The Fudan Yangtze River Delta Social Transformation Survey (FYRST), conducted by the Institute of Social Research of Shanghai-based Fudan University since 2009, is aimed at carrying out a statistical study of people born between 1980 and 1989 in the Yangtze River Delta region, which includes Shanghai, and Jiangsu and Zhejiang provinces. This region accounts for only 1 percent of China's total area and 8 percent of its population. But by contributing 20 percent of the national economic aggregate, it has become China's largest economic zone where numerous social and economic changes have occurred.

The FYRST survey is the first all-round study focusing on a specific age group in the region. Being the first generation of "one child" families in China and having grown up with the reform and opening-up, the "1980s generation" is different from the 1970s as well as the 1990s generations, yet it serves as a link between the two. The FYRST survey covers various aspects - such as family life, marriage and employment - of this generation in the Yangtze River Delta region. Therefore, its findings are not necessarily representative of the rest of China, although they can be used as indicators for studying the social changes in the country.

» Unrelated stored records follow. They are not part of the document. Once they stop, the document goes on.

Simulation summary

Task: estimate the PBEsol result for the band of the bend of OH bonded to Si (one mode per cell) at the reacting site after the step O-HfCl3* + H2S → O-HfCl2(SH)* + HCl (earlier: HfCl4 binds at O-H and loses Cl as HCl) on α-cristobalite SiO₂(101) with a single-silanol density of 4.9 nm⁻² (in-plane cell area of 1.6 nm²) (remark: not checked against measurements; the product may have lower forms; rough, from few k-points).
Answer: infrared intensity (per cell, summed over both in-plane directions) 120 km/mol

formula  space group  method  net magnetic moment μ [μB/atom]
tetragonal B1 Co6 Pd2  P4/mmm  r²SCAN  1.28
DFT results

formula	theory	ideal work of separation [J/m2]	shortest interatomic distance across the interface [angstrom]	interface dipole barrier [eV]
bismuth vanadate (010) (Pbcn)/silicon(110) (Fd-3m) stack	r2SCAN+rVV10	1.71	1.68	0.00877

Calculated properties

A (11-20) slab of RuCoAl4 (space group R-3m, No. 166) (6.1 Å film) was studied in GGA-PBEsol, where its work function equals 4.5 eV. A (1 1 0) slab of tantalum monocarbide (space group F-43m, No. 216) (3.4 Å film) was studied in r²SCAN, where its work function equals 4.4 eV. As measured, TaC (Fm-3m) has a work function of 3.8 eV. The (010) surface of V2TaMoC4 (space group C2/m) (4.5 Å film) was studied in vdW-DF-cx, where its work function equals 4.2 eV. A (11-20) slab of HfMoN2 (space group P-6m2, No. 187) (7.2 Å film) was studied in GGA-PBE, where its work function equals 3.1 eV.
- inverse trirutile V2WO6, Cu substituting for W, 1 in 4: PBEsol substitution energy E_sub 2.5 eV
- hcp Co (space group P63/mmc, no. 194), (0001) slab, 6.0 Å film: PBEsol+SOC surface energy 2.6 J/m² [experiment: Co (β (HCP), P63/mmc): mean surface energy = 2.1 J/m²]
- Sc4HfAl2 (space group R-3m): HSE06 computed E_gap 0.0 eV
- SnZnBa (space group P63/mmc, no. 194), (11-20) slab, 7.0 Å film: r2SCAN+SOC WF 3.4 eV
- SnCdO3 (space group R3c, no. 161): HISS+SOC computed minimum direct band gap 3.557 eV, directionally averaged hole effective mass (harmonic mean) 2.103 m0 [experiment: SnCdO3 (Pnma): band gap = 3.0 eV (powder)]
- UBN (space group Cmcm), (100) surface, 5.3 Å film: r2SCAN WF 3.4 eV
- Ru2Sc3Mg (space group P4/mmm, no. 123), (110) slab, 4.5 Å film: r2SCAN+D3(BJ)-ATM surface energy 1.8 J/m²
- In3CuLa (space group I4mm, no. 107): PBEsol lowest zone-centre optic mode frequency (negative when imaginary) 50.10 cm^-1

According to the study of adsorption in BEEF-vdW (on RPBE's structures), a (110)-oriented surface of SnAuCa2 [P4/mmm] has a BEEF-vdW ensemble uncertainty in the H adsorption energy of 0.16 eV, a BEEF-vdW ensemble standard deviation of the CO adsorption energy of 0.19 eV and a Bayesian error estimate (BEEF-vdW) for the difference in hydrogen and CO adsorption energies of 0.11 eV.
α-SnWO4 (+3.6% shear, axes [010] and [001]) was studied in HSE06 hybrid DFT, where its calculated direct gap Eg,dir equals 2.197 eV, its strain energy Es equals 3.633 meV/atom and its shear component of the stress tensor equals 2.334 GPa. As measured, unstrained SnWO4 (β, P213) has an optical gap of 2.91 eV (powder, microcubes).
Within DFT (PBEsol), SnGa5Ba5 (P-6m2) is found to have an E_f of -0.53 eV/atom.
MnIrO4 (P2/m) (+2% biaxial strain in the (100) plane) was studied in rVV10, where its near-Fermi-level density of states (DOS, window half-width ≈ 0.2 eV) equals 0.472 states/eV per atom, its spin polarization near EF equals 46.52 %, its maximum spin magnetic moment on a single atom equals 2.680 μ_B, its strain energy Es equals 8.741 meV/atom and its mean in-plane stress (negative in compression) equals 6.050 GPa.
Sr3Fe2O4I2 (I4/mmm) was studied in DFT-LDA, where its near-Fermi-level density of states (DOS, window half-width ≈ 0.4 eV) equals 0.408 states/eV per atom, its spin polarization near EF equals -73.38 % and its maximum spin magnetic moment on a single atom equals 2.875 μ_B.
beta-stannous selenide (Cmcm) was studied in PET-OMAD-S (machine-learned potential) (remark: doubtful: it includes the strain energy of another functional's geometry), where its E_f equals -0.44 eV/atom. Measurements on it find a formation enthalpy of -94.5 kJ/mol (β, 298 K).
Within OFR2, Cd4PdCa5 (P4/mmm) (remark: doubtful: the k-mesh, or the interpolation on it, may be too coarse) is found to have a near-Fermi-level density of states (DOS, window half-width ≈ 0.2 eV) of 0.683 states/eV per atom.
Within r²SCAN+rVV10, TiSnPtSe6 (P312) (at 2 GPa) is found to have a mean atomic volume of 22.9 Å³ per atom.
Within DFT (PBEsol), ordered Ta0.5Nb0.5W3 (P4/mmm) ((001) biaxial strain, ε = +1%) is found to have a mean atomic volume of 16.2 Å³ per atom.
Within rVV10, C6H6BFO2 (P21/c) (remark: doubtful: two programs disagree under rVV10) is found to have a hole eff. mass (directional harmonic avg.) of 6.081 m0.
Within r2SCAN meta-GGA, Pt12MnTi3 (Im-3m) is found to have a calculated electronic band gap of 0.00 eV.
ordered Mg0.5Zn0.5O (C2/m) ((001) biaxial strain, ε = +1.5%) was studied in r2SCAN meta-GGA, where its maximum distance from Zn to its first-shell neighbors equals 2.173 Å and its (001) out-of-plane strain equals -0.898 %.
Within rSCAN, Ti2Si2WC5 (P3m1) is found to have a near-Fermi-level density of states (DOS, window half-width ≈ 0.2 eV) of 0.350 states/eV per atom.
Within DFT (PBEsol), NaKRbSb (P-6m2) is found to have an effective mass of electrons of 0.11 m0.
Within r2SCAN meta-GGA, BiPt2SbAs2 (P21) is found to have a mean atomic volume of 21.1 Å³ per atom.
SnHf2S5Se (P3m1) (ε_biax = +3% in the (0001) plane, all other strains zero) was studied in rev-vdW-DF2, where its hole eff. mass (directional harmonic avg.) equals 0.329 m0, its strain energy Es equals 18.79 meV/atom and its mean in-plane stress (negative in compression) equals 4.263 GPa.
YCo (Cmcm) was studied in TM, where its near-Fermi-level density of states (DOS, window half-width ≈ 0.2 eV) equals 1.017 states/eV per atom and its average vF equals 1.677 10⁵ m/s.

Calculated properties

* β-Si₃N₄(0001) surface with OH and NH densities of 6.0 and 6.0 nm⁻², respectively, reaction O-H* + Mo(MeCp)(CO)2(NO) → O-Mo(CO)2(NO)* + MeCpH (Mo(MeCp)(CO)2(NO) = dicarbonyl(methylcyclopentadienyl)(nitrosyl)molybdenum), slab cell with a surface area of 1.50 nm²: r²SCAN+rVV10 (remark: an unconfirmed saddle; the slab has a lower form) q_Bader of the reacting H atom at the transition state 0.43 e, q_Bader of the reacting Mo atom at the transition state 1.60 e
* a-HfO₂ slab with 6.7 surface OH per nm², reaction C3H7Cl2OSi* + H* → C3H8Cl2OSi at a full inhibitor layer of trichloro(propyl)silane (bound by Si(nPr)Cl3 + H* → SiC3H7Cl2* + HCl; 2.5 per nm²), slab cell with a surface area of 1.19 nm²: r²SCAN+rVV10 (remark: one patch of a glass that a learned potential made) q_Bader of the reacting H atom at the transition state 0.67 e, q_Bader of the reacting Cl atom at the transition state -0.78 e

DFT results

Crystal	Symmetry	System	Functional	Remark	E_surf [J/m^2]
Hf6PtSb2	P-62m	(11-21) surface	DFT-r2SCAN	-	1.71
Be1 Nb1 O4 Rb1	P31c	(11-20)-oriented surface	DFT-r2SCAN	-	0.50
Be3 O4 Zn1	I-42m	(102)-oriented surface	DFT-r2SCAN	-	1.26
Cd1 Hg4 O16 Pb1 Sn3 Zn3	P2	(110)-oriented surface	DFT-r2SCAN	-	0.79
B3 Co1 Ta2	P6/mmm	(20-21)-oriented surface, no spin	DFT-r2SCAN	-	2.73
Ge2 O7 Tl2	P21/c	(100)-oriented surface	DFT-r2SCAN	-	0.71
B4 Er1 Ir1	Pbam	(211)-oriented surface	DFT-r2SCAN	-	1.96
B5 Co1 Ta3	R32	(10-12)-oriented surface, no spin	DFT-r2SCAN	-	2.96
CsK2YNb2O8	P-3	(01-11) surface	DFT-r2SCAN	perhaps lowered by a distortion	0.45
Y3NiIr2Al3	P-62m	(21-30) surface, no spin	DFT-r2SCAN	-	1.54
Be1 O7 Si2 Sr2	C2/c	(021)-oriented surface	DFT-r2SCAN	-	1.05
B4 In1 Ti3	P-6m2	(0001)-oriented surface	DFT-r2SCAN	-	1.83
Zn2Mn3Cr4GeSe3S5	P31m	(0001) surface	DFT-r2SCAN	-	0.56
Co3Ni5	P2/m	(001) surface	DFT-r2SCAN	-	2.60
Cu1 Na7 O24 Sb4 Ta4	P-4	(100)-oriented surface	DFT-r2SCAN	may be polar	1.26
Hf3TaO	Pm-3m	(100) surface	DFT-r2SCAN	-	1.95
{"compound": "C₈H₂₀Cu₂I₂N₄S₄", "space_group": "P1̄", "system": "+0.75% equibiaxial strain in (010)", "method": "HSE06+D3", "calculated energy gap [eV]": 3.30}
{"compound": "BaRhO₆I", "space_group": "P312", "system": "P = 15 GPa", "method": "TASK", "calculated energy gap [eV]": 2.61}
{"compound": "Fe₃Co₆Ni₂Pd₄", "space_group": "Cm", "system": "Cm site ordering, fraction of unlike pairs = 67%", "method": "PBEsol", "calculated energy gap [eV]": 0.00}
{"compound": "NaLa2TlSe4", "space_group": "P2/m", "method": "HSE06", "calculated energy gap [eV]": 2.08}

Simulation summary

trigonal Al3Ni2 (P-3m1), randomly distributed Al_Ni substitutional defects, Ni-site fraction 15%, overall site fraction 6.0/100, no phonons, direction-averaged by LDA + Kubo-Greenwood on PBEsol geometries (remark: not checked against measurements) -> ρ0 33.0 uOhm cm, ratio of residual resistivity ρ0 to defect content 5.5 μΩ cm per % of sites
4H-SiC, P_Si–H_i, hexagonal Si site, spin moment 1 μB in charge state +1 and 0 μB in charge state 0, metastable in charge state 0 by DFT (r2SCAN) (remark: one charge is never the lowest (negative U); such values missed their lab check) -> Franck–Condon relaxation energy in charge state +1 after a vertical transition from charge state 0 0.54 eV, Huang-Rhys parameter for charge state +1, from the relaxed geometry of charge state 0 11, effective mode energy in charge state +1, one-dimensional +1/0 configuration coordinate 45 meV, Franck–Condon relaxation energy in charge state 0 after a vertical transition from charge state +1 0.52 eV, Huang-Rhys parameter for charge state 0, from the relaxed geometry of charge state +1 8.2, effective mode energy in charge state 0, one-dimensional +1/0 configuration coordinate 57 meV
Within r2SCAN+rVV10, the TiC (100) (Fm-3m)/IrSi (101) (Pnma) interface is found to have a work of separation of 2.69 J m-2, a shortest distance across the interface of 1.93 Å and a ΔΦ (TiC relative to IrSi) of -0.753 eV.

Within r2SCAN+rVV10 with HSE06 band edges, Pm-3m LaPb3(110) on Fm-3m CaO(100), fit 2 (remark: this method failed a lab check: a barrier's change between two metals on one substrate) is found to have an n-type SBH of 1.58 eV and a p-type SBH of 3.73 eV.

For starters, what most institutes for social science research seek to unveil in a survey is the relevance rather than causality of research elements. In other words, from the highlighted income difference between a Party member and non-Party member in the survey, one can only assume that political status is related to income level to some extent; the former does not decide the latter, or vice-versa.

Statistically speaking, the number of interviewed Party members is only 11 percent of the survey's total sample, meaning 89 percent of those surveyed are non-Party members, with their respective average annual income being 86,000 yuan ($13,807) and 57,000 yuan. Going by the book, it would be fair to say that Party members are better paid than non-Party members.